Lawsuit Claims Illinois Nursing Home Staffers Stole $600,000 from 97-Year-Old Resident
According to the lawsuit filed by her public guardian, workers at a Chicago-area nursing home stole $600,000 from a 97-year-old nursing home resident with dementia.
The resident of Symphony Residences of Lincoln Park had accumulated more than $600,000 in savings from her long career as a federal government employee. She asked workers for help with her finances, but they took part in a yearlong scheme to steal her money.
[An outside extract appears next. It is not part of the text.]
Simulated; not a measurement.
{"formula": "Sr(ClO2)2", "space_group": "Ccce", "property": "band gap", "method": {"name": "HSE06, without phonons or spin–orbit coupling, but for the values that name the coupling", "program": "dft", "known_error": "In our tests on crystals other than halides to which it gave 4 to 6 eV, HSE06 missed 14 measured band gaps by 0.4 eV on average, nearly always too narrow, and 28 edges of absorption by as much, either way."}, "notes": ["HSE06's band edges were sought on its k-mesh, at points where the ground state's bands lie at or near their edges, and where its own levels pointed to a narrower gap. So a place that symmetry doesn't fix is usually taken from those bands, and is only rough.", "Coordinates of k are in the reciprocal axes of the conventional cell."], "values": {"band_gap_eV": 4.05, "gap_type": "indirect", "valence_top_at": "near k = (0, 0, 0.26)", "conduction_bottom_at": "zone-boundary point k = (0, 1, 0)", "least_direct_gap_eV": 4.1, "least_direct_gap_at": "zone-boundary point k = (0, 1, 0)", "band_gap_with_spin_orbit_eV": 4.05}, "structure": {"origin_choice": 2, "cell": {"a": 5.951, "b": 12.259, "c": 5.904}, "sites": [["Sr", "4a", 0, 0.25, 0.25], ["Cl", "8f", 0, 0.5713, 0.25], ["O", "16i", 0.1566, 0.1441, 0.5975]], "relaxed_in": "r²SCAN+rVV10", "starting_structure": "a measured one from the Crystallography Open Database"}, "ground_state": {"method": "r²SCAN+rVV10", "program": "dft", "energy_above_hull_meV_per_atom": 278, "band_gap_eV": 2.67, "magnetic_order": "none"}, "notes_on_the_results": {"notes": ["Spin–orbit coupling doesn't change the gap in r²SCAN on this structure, and so is taken not to change HSE06's.", "The remaining notes are on the crystal's structure and ground state.", "Its volume ends 6% smaller than in the measured structure from which it began. The calculation leaves out thermal and zero-point expansion."]}, "run_times": {"this_property": ["HSE06 single point with band energies (14 atoms, 48 k-points, bands at 5 k-points): 17 s on 16 vCPUs (AMD EPYC).", "r²SCAN single point, 2 runs (14 atoms): 9 s (48 k-points) and 13 s (200 k-points) on 4 vCPUs (AMD EPYC).", "r²SCAN single point with band energies, 2 runs (14 atoms, 48 k-points): 8 s (bands at 16 k-points) and 9 s (bands at 59 k-points) on 4 vCPUs (AMD EPYC).", "r²SCAN+SOC single point with band energies (14 atoms, 48 k-points, with a search for the band edges over many further k-points): 12 s on 16 vCPUs (AMD EPYC).", "Together these used 10 vCPU-minutes.", "Of these, the runs added for a study of the band edges with spin–orbit coupling (methods run: r²SCAN, r²SCAN+SOC) used 5.8 vCPU-minutes.", "A calculation may also rest on runs that weren't added for it."]}}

They cashed checks, made ATM withdrawals and transferred money online without her consent, according to allegations in the lawsuit.
“I’ve never seen this level of corruption,” says Charles Golbert, who was appointed to be the victim’s temporary guardian last Thursday.
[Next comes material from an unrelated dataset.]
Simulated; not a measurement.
{"formula": "KAgSn2Cl6", "space_group": "P1", "property": "effective masses", "method": {"name": "r²SCAN+rVV10 without spin–orbit coupling or phonons, as the bare bands' conductivity masses, averaged over each edge's carriers at 300 K", "program": "The DFT code and BoltzTraP2 26.3.1", "known_error": "In our tests against HSE06 with spin–orbit coupling, r²SCAN's mean masses were 8% off for the electrons of 12 semiconductors and 13% off for the holes of nine, which were mostly too light."}, "notes": ["A carrier's mass is the harmonic mean over directions.", "The distance to the next band is the least at one k-point, among the states within 0.1 eV of the edge.", "Spin–orbit coupling on its heavy atoms can change the masses markedly.", "Coordinates of k are in the reciprocal axes of the conventional cell.", "The remaining notes are on the crystal's structure and ground state.", "r²SCAN+rVV10 puts Cu's and Ag's filled d levels too high, so such a compound's gap is typically 1 to 2 eV too narrow, and can close."], "caution": "The crystal's structure or ground state is in some doubt; see the notes after the results.", "values": {"electron_mass_mₑ": 1.1, "electron_masses_by_direction_mₑ": {"at 23° from the normal to the bc plane": 0.77, "at 13° from c": 1.2, "at 19° from b": 2.1}, "electron_density_of_states_mass_mₑ": 1.8, "effective_density_of_conduction_states_at_300_K_per_cm3": 5.9e+19, "conduction_bottom_at": "near k = (−0.46, 0.35, 0.58)", "distance_to_the_next_conduction_band_eV": 0.13, "hole_mass_mₑ": 1.4, "hole_masses_by_direction_mₑ": {"at 16° from [110]": 0.92, "at 15° from [101]": 1.2, "at 9° from [1−1−1]": 3.8}, "hole_density_of_states_mass_mₑ": 1.5, "effective_density_of_valence_states_at_300_K_per_cm3": 4.7e+19, "valence_top_at": "zone-boundary point k = (−0.5, 0.5, 0.5)", "distance_to_the_next_valence_band_eV": 0.34}, "structure": {"cell": {"a": 6.336, "b": 8.142, "c": 6.573, "alpha": 91.6, "beta": 109.6, "gamma": 117.46}, "sites": [["K", "1a", 0, 0, 0], ["Ag", "1a", 0.0768, 0.5093, 0.5968], ["Sn", "1a", 0.4852, 0.2328, 0.6686], ["Sn", "1a", 0.4738, 0.702, 0.2488], ["Cl", "1a", 0.1861, 0.786, 0.3762], ["Cl", "1a", 0.4057, 0.8831, 0.9488], ["Cl", "1a", 0.5785, 0.575, 0.7708], ["Cl", "1a", 0.5709, 0.3189, 0.3217], ["Cl", "1a", 1.0578, 0.4049, 0.9869], ["Cl", "1a", 0.9989, 0.1332, 0.4912]], "relaxed_in": "r²SCAN+rVV10", "starting_structure": "a calculated one from the Alexandria database"}, "ground_state": {"method": "r²SCAN+rVV10", "program": "dft", "energy_above_hull_meV_per_atom": 55, "magnetic_order": "none"}, "notes_on_the_results": {"notes": ["The remaining notes are on the crystal's structure and ground state.", "The crystal's relaxation moved far from the starting structure."]}, "run_times": {"this_property": ["r²SCAN+rVV10 single point with band energies, 5 runs (10 atoms, 36 k-points): from 10 s to 32 s (both of those: bands at 320 k-points) on 16 vCPUs, summing to 1.9 min.", "r²SCAN+rVV10 single point with band energies (10 atoms, 36 k-points, bands at 1 k-point): 14 s on 4 vCPUs (Intel Xeon).", "BoltzTraP2, band interpolation and Boltzmann transport (10 atoms, 4 bands, 621 irreducible k-points): 7 s on 4 vCPUs (Intel Xeon).", "Together these used 32 vCPU-minutes."]}}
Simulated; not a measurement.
{"formula": "Ti2IrAu2", "space_group": "Cmmm", "property": "plasma frequency and Fermi velocity", "method": {"name": "r²SCAN", "program": "The DFT code and BoltzTraP2 26.3.1", "known_error": "In our tests on 28 metals, its plasma frequencies missed the measured ones by 13% in the median and were mostly too high, most of all in the magnets Fe and FeSn, at 1.7 and 2.6 times the measured."}, "notes": ["BoltzTraP2 interpolated the bands from 260 irreducible k-points. The sums over the Fermi surface are at 300 K, without spin–orbit coupling. The plasma frequency is Drude's, unscreened. All electrons are taken to have one mean free path λ, which isn't calculated. Correlations that make electrons heavier are left out.", "These are the figures of the magnetic order that is given, and can change much with that order.", "The remaining notes are on the crystal's structure and ground state.", "r²SCAN can give a metal moments that are too large, or that the real one lacks, and can choose the wrong order."], "structure": {"cell": {"a": 2.895, "b": 19.839, "c": 2.891}, "sites": [["Ti", "4i", 0, 0.0882, 0], ["Ir", "2c", 0.5, 0, 0.5], ["Au", "4j", 0, 0.3128, 0.5]], "relaxed_in": "r²SCAN", "starting_structure": "a calculated one from the Alexandria database"}, "values": {"plasma_frequency_eV": 4.39, "rms_fermi_velocity_1e5_m_per_s": 4.24, "resistivity_times_mean_free_path_1e-16_ohm_m2": 12.1, "lowest_plasma_frequency_eV": 3.03, "highest_plasma_frequency_eV": 5.26, "resistivity_times_mean_free_path_along_best_axis_1e-16_ohm_m2": 8.82, "resistivity_times_mean_free_path_along_worst_axis_1e-16_ohm_m2": 24.3}, "ground_state": {"method": "r²SCAN", "program": "dft", "energy_above_hull_meV_per_atom": 93, "magnetic_order": "antiferromagnetic"}, "notes_on_the_results": {"notes": ["The plasma frequency is 5.26 eV along a, 4.59 along c and 3.03 along b, with a root mean square of 4.39. On their own k-mesh, these sums have 0.68 states per eV and atom at the Fermi level.", "The resistivity times λ is 8.82 × 10⁻¹⁶ Ω m² along a, 10.8 along c and 24.3 along b, with a harmonic mean of 12.1."]}, "run_times": {"this_property": ["r²SCAN single point with band energies, 3 runs (10 atoms, 560 k-points, spin-polarised): from 44 s (bands at 105 k-points) to 56 s (bands at 320 k-points) on 16 vCPUs, summing to 2.5 min.", "BoltzTraP2, band interpolation and Boltzmann transport, 2 runs (10 atoms, 20 bands): 7 s (105 irreducible k-points) and 11 s (260 irreducible k-points) on 4 vCPUs (AMD EPYC).", "Together these used 42 vCPU-minutes."]}}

The lawsuit was filed in Cook County Circuit Court and it accuses several workers of stealing money from the victim. For example, workers are accused of cashing large checks, some for as much as $50,000. One employee allegedly stole $191,000 and had her two children cash some of the checks. A private contracted caretaker has also been accused of cashing two checks for a combined total of $50,000.
Chicago police have opened a criminal investigation into the allegations made in the lawsuit, according to a spokeswoman for the police department.
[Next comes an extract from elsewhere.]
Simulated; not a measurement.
{"formula": "ZnGaSnSb3", "space_group": "Imm2", "property": "dielectric response", "method": {"name": "r²SCAN perturbation theory for the field, and r²SCAN+rVV10 finite displacements for the vibrations, at 0 K", "program": "dft", "known_error": "In our tests against measurements, in r²SCAN, electronic permittivities were typically 5% off (81 crystals)."}, "notes": ["HSE06, or a U, can also open a gap in a crystal that is really a metal, and an insulator's response then doesn't apply to it.", "The remaining notes are on the crystal's structure and ground state.", "The ground state's two gaps alone don't show whether spin–orbit coupling has inverted the bands."], "caution": "The crystal's structure or ground state is in some doubt; see the notes after the results.", "structure": {"cell": {"a": 4.409, "b": 4.43, "c": 18.604}, "sites": [["Zn", "2a", 0, 0, 0], ["Ga", "2a", 0, 0, 0.3469], ["Sn", "2a", 0, 0, 0.6698], ["Sb", "2b", 0, 0.5, 0.265], ["Sb", "2b", 0, 0.5, 0.5769], ["Sb", "2b", 0, 0.5, 0.9253]], "relaxed_in": "r²SCAN+rVV10", "starting_structure": "a calculated one, made by putting other elements into a structure from the Materials Project or the Crystallography Open Database and relaxing it with the learned potential PET-OMat"}, "values": {"static_permittivity": null, "electronic_permittivity": null, "ionic_permittivity": null, "refractive_index": null, "principal_refractive_indices": null, "birefringence": null, "reflectance_below_the_gap": null, "electronic_polarisability_Å3_per_formula_unit": null, "static_permittivity_tensor": null, "electronic_permittivity_tensor": null, "born_charges_e": null, "infrared_active_frequencies_cm-1": null, "permittivity_that_each_adds": null, "other_optical_frequencies_cm-1": null, "highest_polar_longitudinal_frequency_cm-1": null}, "ground_state": {"method": "r²SCAN+rVV10", "program": "dft", "energy_above_hull_meV_per_atom": 32, "magnetic_order": "none"}, "notes_on_the_results": {"notes": ["No permittivity is given. In r²SCAN+rVV10 the crystal has no gap, so it screens a steady field completely.", "The crystal has no gap in r²SCAN+rVV10, and a separate run found one of 0.32 eV in HSE06. Band gap in HSE06, with spin–orbit coupling: 0.12 eV, against 0.32 eV without it.", "The remaining notes are on the crystal's structure and ground state.", "The ground state's bands, in r²SCAN+rVV10, touch or overlap only slightly, and that functional can close a real gap."]}}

Symphony Post Acute Network, which operates Symphony Residences and other facilities in Illinois, Indiana and Wisconsin, released a statement revealing it learned a resident was giving money to employees several months ago. Employees accepting money from a resident is a violation of company policy.
The company launched an investigation and contacted law enforcement. Golbert was informed of the allegations by the Illinois Department on Aging a few weeks ago. The Illinois Adult Protective Services Program was contacted by the resident’s bank in May about suspicious spending.
Elder financial abuse is one of the most rapidly growing problems in society, according to Golbert. The Illinois Department on Aging received more than 8,000 reports of financial exploitation in 2016 alone. That is more than half of abuse reports the department received that year.